Event side: domain aggregates emit immutable events and are stored in an event store (via eventsourcing_sqlalchemy).
View side: lightweight SQLAlchemy models are updated by ProcessApplications that listen to events and persist denormalized rows for fast queries and dashboards.

Event side

Aggregates: see biomero.eventsourcing - WorkflowRun (create/start/complete/fail; holds list of task IDs) - Task (create/start/complete/fail; adds Slurm job IDs; status/progress; results)
Application service: WorkflowTracker orchestrates aggregate lifecycle methods and commits using EngineManager.
Persistence: the event store is managed by the eventsourcing library.

Environment

Required env vars: - PERSISTENCE_MODULE=eventsourcing_sqlalchemy - SQLALCHEMY_URL=postgresql+psycopg2://... (or sqlite for tests)
Engine wiring: EngineManager.create_scoped_session() configures the SQLAlchemy engine/session used both by eventsourcing and the views.

Versioning aggregates

When changing aggregate or event schemas, keep backward compatibility with stored events:

Bump INITIAL_VERSION (or class_version) as appropriate.
Add upcast_vX_vY(state) static methods on Aggregate/Event classes to adapt older event snapshots to the new shape.
See the eventsourcing docs for versioning patterns.

View side

Views are updated by ProcessApplications that consume events and persist into BIOMERO-owned tables (all start with biomero_...):

biomero.views.JobAccounting -> biomero_job_view (user/group + task_id per Slurm job)
biomero.views.JobProgress -> biomero_job_progress_view (status/progress per Slurm job)
biomero.views.WorkflowProgress -> biomero_workflow_progress_view (status/progress/name/user/group/task)
biomero.views.WorkflowAnalytics -> biomero_task_execution (per-task analytics, timings, failures)

These are standard SQLAlchemy models defined in biomero.database. Schema changes are applied via event sourcing system rebuild.

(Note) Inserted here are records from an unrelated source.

Simulation summary

Task: estimate the DFT-HSE06 result for orthorhombic Rb2MgO2 [No. 72].
Answer: calculated least direct gap 4.30 eV, calculated band gap with spin-orbit coupling 3.91 eV, density 3.94 g/cm³ and energy above competing phases -8 meV/atom

Q: What does DFT-HSE06 give for orthorhombic Ba2Ti3O8 [No. 59]?
A: The calculated least direct gap is 3.98 eV and the calculated band gap with spin-orbit coupling is 3.86 eV.

Q: What does DFT-HSE06 give for tetragonal Cs2BaZn4Ga4Sb8O32 [No. 81]?
A: The calculated least direct gap is 3.49 eV.

Q: What does DFT-r2SCAN give for zinc-blende CdTe [F-43m]?
A: The calculated least direct gap is 1.16 eV.
In the lab, it shows a band gap of 1.45 eV (cubic).

Task: estimate the DFT-HSE06 result for monoclinic NaLi3TiTeSe3 [No. 4].
Answer: calculated least direct gap 2.84 eV and calculated band gap with spin-orbit coupling 2.62 eV

Task: estimate the r2SCANh result for monoclinic V2Si4O13 [No. 5].
Answer: calculated least direct gap 3.91 eV, density 2.51 g/cm³ and energy above competing phases 59 meV/atom

Q: What does DFT-HSE06 give for orthorhombic AlSiCN [No. 25]?
A: The calculated least direct gap is 2.37 eV.

Task: estimate the DFT-HSE06 result for LiAc3GeTe3 [I4132].
Answer: calculated least direct gap 0.63 eV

compound, system, theory, remark, result
amorphous HfO2 surface with an OH density of 6.7 nm⁻², "bis(cyclopentadienyl)dimethylhafnium adsorbed on a full inhibitor layer of butanethiol (bound by BuSH + OH* → C4H9S* + H2O; 3.3 per nm²), less one molecule per cell,, slab cell with a surface area of 1.19 nm²", rev-vdW-DF2//r2SCAN+rVV10, not checked against measurements; one patch of a glass that a learned potential made, molecular adsorption energy (negative if bound) -0.74 eV
amorphous InGaZnO4 with a low mass density of 5.53 g cm⁻³, "Zn atom (bonded to 4 O; 3.49 Å from the defect) at an O vacancy holding one H (charge +1; as H on metal; the missing O was bonded to 2 In, 1 Ga and 1 Zn; nearest metals Ga at 1.7 Å, Zn at 2.0 Å, In at 2.6 Å, In at 2.9 Å and Ga at 3.2 Å)", LAK on r2SCAN geometries, such values missed their lab check; a learned potential made the glass, quadrupole coupling C_Q of ⁶⁷Zn 22.6 MHz
Nb(NMe2)5 adsorbed on α-cristobalite SiO2(101) with 4.9 single silanols per nm², "coverage 0.61 × 10¹⁴ cm⁻², molecular state", r2SCAN+rVV10, -, "shortest hydrogen bond (O-H···N, from the surface's H to the acceptor) 1.78 Å; largest change in Nb-N bond length on adsorption 0.090 Å; largest change in C-N bond length on adsorption 0.022 Å"
(0001) face of ruthenium with 25% of its hcp hollows filled by oxygen in a 2×2 superstructure, "C atom (bonded to 3 H and C) of intact adsorbed Si(nPr)Cl3, adsorbed at an areal density of 0.99/nm²", PBEsol ΔSCF on r2SCAN+rVV10 geometries, "its lab check passed, but had no case like this; at best metastable, as a reacted form is lower", "core-level C 1s binding energy (from the Fermi level, calibrated to one measured line) 284.13 eV"
the aqueous cleavage of the Si-N bond of Si(OH)3-N(CH3)2 (a cluster model of SiCN) by OH⁻, "3 further explicit waters, etchant at 1 mol/L, associative path", LC-ωPBE-D3(BJ)/SMD//B3LYP-D4, this method missed its lab check; the change with temperature is unreliable; ωB97M-V's Si-N barriers are far below those from measured etch rates, "log10 of the Eyring rate per bond in s⁻¹ (80 °C, 1 mol/L of etchant) 4.1"
gaseous GeMe3(NEtMe), name: (ethylmethylamino)trimethylgermane, ωB97M-V//ωB97X-D3(BJ), -, N 2p share of the orbital emptied by vertical ionization 70 %; C 2p share of the orbital emptied by vertical ionization 14 %; H 1s share of the orbital emptied by vertical ionization 12 %; root-mean-square radius of the orbital emptied by vertical ionization 1.7 Å
decomposition step of surface-bound cyclic CCCH2CHCHCHCHCH2 to cyclic CCCH2CHCHCHCHCH plus adsorbed H on Al/Ir-terminated IrAl(110), -, harmonic transition-state theory on optB88-vdW//rev-vdW-DF2, the same calculation in rev-vdW-DF2 missed its lab check on barriers, "log10 of the forward rate constant in s⁻¹ (200 °C) -2.9; log10 of the forward rate constant in s⁻¹ (300 °C) 0.0; log10 of the forward rate constant in s⁻¹ (400 °C) 2.1; log10 of the backward rate constant in s⁻¹ (300 °C, per site at unit coverages) -0.7"
"dissociative electron ionisation of an isolated SbClBr2 molecule giving neutral SbBr2, Cl⁺ and 2 outgoing electrons", -, ωB97M-V//ωB97X-D3(BJ), not checked against measurements, thermochemical threshold energy at 0 K 16.26 eV
the reaction N2* → 2 N* on Mo(110) precovered with 12.5 NH per nm², 1.12 nm² cell, harmonic transition-state theory on RPBE//rev-vdW-DF2, "the layer rearranges into a higher form than its reference, and a lower one may exist", "log10 of the forward rate constant in s⁻¹ (200 °C) -4.7; log10 of the forward rate constant in s⁻¹ (300 °C) -1.8; log10 of the forward rate constant in s⁻¹ (400 °C) 0.3; log10 of the backward rate constant in s⁻¹ (300 °C, per site at unit coverages) -10.4; log10 of the reaction probability per collision from the gas (300 °C, if the layer doesn't block it) -17.9"
"(Y, P)-codoped t-Hf0.5Zr0.5O2 (P42/nmc) with dopants on 9.38% and 9.38% of cation sites, respectively", "unstressed, disorder represented by a single Hf13Zr13Y3P3O64 quasirandom cell", DFT-PBEsol, "not checked against measurements; the tetragonal cell is distorted, and is tetragonal only on average", shortest edge of the pseudocubic cell 5.075 Å; middle edge of the pseudocubic cell 5.121 Å; longest edge of the pseudocubic cell 5.174 Å
N at the Ir(111)/TaN(0001) coincidence interface with Ta-terminated WC-type TaN, "most favorable segregation site, 1 solute per 1.02 nm², supercell with 16:13 surface cells, rotation angle 13.9°, in-plane strains in TaN of 2.7% and 2.7%", DFT (r2SCAN), "an idealized interface, with no sites tried inside the TaN", shortest N-Ta distance from the solute 2.05 Å; shortest N-Ir distance from the solute 2.37 Å; shortest N-N distance from the solute 2.81 Å; Bader charge of the N solute -1.40 e; Voronoi volume of the N solute 11.0 Å³
otherwise H-covered Ge(110), "band of the Ge-H stretch of GeH bonded to three Ge (2 modes per cell) at the reacting site before the step H2S(g) → SH* + H* (at two bonded surface atoms (bare Ge and bare Ge)), 1.4 nm² cell", rev-vdW-DF2, -, mean length of the stretching bonds 1.563 Å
Simulation summary

Q: What does r²SCAN give for CdHg3STe3 [R3m]?
A: The theoretical gap between filled and empty levels is 0.000 eV.

Task: estimate the HSE result for a potassium atom occupying a cesium lattice site in Cs2MoCl4Br2 [I4/mmm, No. 139] (1 in 8).
Answer: theoretical gap between filled and empty levels 1.402 eV, net spin moment of the cell 8 μB and largest spin moment on one atom 1.717 μB

Q: What does HSE give for the neutral hydrogen interstitial in LaNiO6At [P312, No. 149] (27-atom cell)?
A: The theoretical gap between filled and empty levels is 0.961 eV and the net spin moment of the cell is 1 μB.

Task: estimate the r²SCAN result for a bismuth atom occupying a selenium lattice site (site 3 of 4) in Cd5HgSe6 [R3, No. 146] (1 in 12).
Answer: theoretical gap between filled and empty levels 0.000 eV

Q: What does HSE03 give for S substituting for Te (site 4 of 4) in In5Ga3Te4Se4 [Pm] (1 in 8)?
A: The theoretical gap between filled and empty levels is 0.846 eV.

Task: estimate the r²SCAN result for a nitrogen atom occupying a carbon lattice site in Ge2Si7C [Imm2, No. 44] (1 in 5).
Answer: theoretical gap between filled and empty levels 0.000 eV

Q: What does r²SCAN give for a germanium atom occupying a phosphorus lattice site (site 2 of 2) in GaAl5N4P2 [Cm, No. 8] (1 in 8)?
A: The theoretical gap between filled and empty levels is 0.000 eV.

Task: estimate the GGA-PBEsol result for an aluminum atom occupying a boron lattice site (site 1 of 6) in B8N3P4As [Pmm2, No. 25] (1 in 32).
Answer: theoretical gap between filled and empty levels 0.000 eV

Task: estimate the HSE result for a neutral chlorine interstitial in RbCrCl3 [P-1, No. 2] (30-atom cell) (remark: not the ground state).
Answer: theoretical gap between filled and empty levels 1.984 eV, net spin moment of the cell 23 μB and largest spin moment on one atom 3.598 μB

Task: estimate the HSE result for an arsenic atom occupying a tellurium lattice site (next to 3 Cd and 1 Mg) in Mg3Cd3S4Te2 [P3m1, No. 156] (1 in 8).
Answer: theoretical gap between filled and empty levels 0.000 eV

Q: What does LDA+SOC give for Ag substituting for Hg in Cu2HgO4 [I41/a] (1 in 4)?
A: The theoretical gap between filled and empty levels is 0.000 eV.

Task: estimate the HSE result for Cd substituting for In (site 1 of 2) in ThIn2PbTe4 [P2/m] (1 in 8).
Answer: theoretical gap between filled and empty levels 0.000 eV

Rebuilding views (reprojection)

Views are derived data and can be safely rebuilt from the event log:

Truncate view tables (optional): - biomero_job_view, biomero_job_progress_view, biomero_workflow_progress_view, biomero_task_execution
Reprocess events from the start with a System runner:

from eventsourcing.system import System, SingleThreadedRunner
from biomero import WorkflowTracker
from biomero.views import JobAccounting, JobProgress, WorkflowProgress, WorkflowAnalytics

system = System(pipes=[[WorkflowTracker, JobAccounting],
                       [WorkflowTracker, JobProgress],
                       [WorkflowTracker, WorkflowProgress],
                       [WorkflowTracker, WorkflowAnalytics]])
runner = SingleThreadedRunner(system)
runner.start()
# Optionally call: runner.get(WorkflowTracker).pull_and_process(leader_name=WorkflowTracker.__name__)
runner.stop()

Notes: - View upserts use session.merge(...) or primary keys to stay idempotent. - If you change primary keys or uniqueness, do a one-off cleanup before reprojecting.

Schema changes (views only)

BIOMERO view tables are managed via the event sourcing system rebuild mechanism. The event store tables are managed by the eventsourcing library.

Typical workflow for view schema changes:

Edit SQLAlchemy models in biomero.database (BIOMERO view tables only).
Use the event sourcing rebuild to apply changes:

# In Python code or SLURM Init script:
client.initialize_analytics_system(reset_tables=True)

This will drop and recreate all view tables with the new schema, then replay all events to repopulate them with the updated structure.

Gotchas

When changing aggregates, add upcasters so old events can still be rehydrated.
Rebuilding views is safe and preferred over complex data migrations.
The rebuild process drops tables, so there will be brief downtime during the operation.